LNR was setup by FFR and the French Government to administer the professional game in France. In New Zealand, the Players Association and Super Rugby franchises agreed last month to not setup their own governance structure for professional rugby and re-aligned themselves with New Zealand Rugby. They had been proposing to do something like the English model, I'm not sure how closely that would have been aligned to the French system but it did not sound like it would have French union executive representation on it like the LNR does.

In the shaky isles the professional pyramid tapers to a point with the almighty All Blacks. In France the feeling for country is no more important than the sense of fierce local identity spawned at myriad clubs concentrated in the southwest. Progress is achieved by a nonchalant shrug and the wide sweep of nuanced negotiation, rather than driven from the top by a single intense focus.

Yes, it is pretty much a 'representative' selection system at every level, but these union's are having to fight for their existence against the regime that is NZR, and are currently going through their own battle, just as France has recently as I understand it. A single focus, ala the French game, might not be the best outcome for rugby as a whole.


For pure theatre, it is a wonderful article so far. I prefer 'Ntamack New Zealand 2022' though.

The young Crusader still struggles to solve the puzzle posed by the shorter, more compact tight-heads at this level but he had no problem at all with Colombe.

It was interesting to listen to Manny during an interview on Maul or Nothing, he citied that after a bit of banter with the All Black's he no longer wanted one of their jersey's after the game. One of those talks was an eye to eye chat with Tamaiti Williams, there appear to be nothing between the lock and prop, just a lot of give and take. I thought TW angled in and caused Taylor to pop a few times, and that NZ were lucky to be rewarded.

f you have a forward of 6ft 8ins and 145kg, and he is not at all disturbed by a dysfunctional set-piece, you are in business.

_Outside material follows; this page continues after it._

Calculations on C on O's site in monoclinic HfO2 in P21/c (on the O site with 4 Hf neighbours at a mean 2.20 Å, net spin 1 μB at charge +1 and 0 μB at charge 0, in a metastable form at charge +1) with DFT-r2SCAN (remark: one charge is never the lowest (negative U); the spin is unsure; the host also self-traps holes; such energies were too low in their lab check) yield a vertical emission energy if radiative (hole capture at charge 0) of 0.94 eV and a vertical photoionization energy (hole release from charge +1) of 3.22 eV.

He talked about the clarity of the leadership that helped alleviate any need for anxiety at the predicaments unfolding before him. The same cannot be said for New Zealand when they had 5 minutes left to retrieve a match winning penalty, I don't believe. Did the team in black have much of a plan at any point in the game? I don't really call an autonomous 10 vehicle they had as innovative. I think Razor needs to go back to the dealer and get a new game driver on that one.

Vaa’i is no match for his power on the ground. Even in reverse, Meafou is like a tractor motoring backwards in low gear, trampling all in its path.

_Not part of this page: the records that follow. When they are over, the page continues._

Computed values

formula, space group, method, VRH shear modulus G [GPa], Hill Young's modulus E_H [GPa]
W3MoSe4Te4, Cm, PET-OMat-S+D3(BJ) (machine-learned potential), 32.38, 80.31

First-principles data

r²SCAN gives LiYPd2 (Fm-3m, cubic) a net moment of 0.00 μB per atom.

GGA-PBEsol gives YRh2Si2 (I4/mmm, tetragonal) an energy of formation of -1.18 eV per atom.

GGA-PBE predicts that BaAg2Sn2 (I4/mmm) has a net moment of 0.00 μB per atom.

r²SCAN gives LaZrGe (I4/mmm) an energy of formation of -0.76 eV per atom.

Vaa'i actually stops him in his tracks. He gets what could have been a dubious 'tackle' on him?

A high-level offence will often try to identify and exploit big forwards who can be slower to reload, and therefore vulnerable to two quick plays run at them consecutively.

Yes he was just standing on his haunches wasn't he? He mentioned that in the interview, saying that not only did you just get up and back into the line to find the opposition was already set and running at you they also hit harder than anything he'd experienced in the Top 14. He was referring to New Zealands ultra-physical, burst-based Super style of course, which he was more than a bit surprised about. I don't blame him for being caught out.


He still sent the obstruction back to the repair yard though!

What wouldn’t the New Zealand rugby public give to see the likes of Mauvaka and Meafou up front..

Common now Nick, don't go there! Meafou showed his Toulouse shirt and promptly got his citizenship, New Zealand can't have him, surely?!?


As I have said before with these subjects, really enjoy your enthusiasm for their contribution on the field and I'd love to see more of their shapes running out for Vern Cotter and the like styled teams.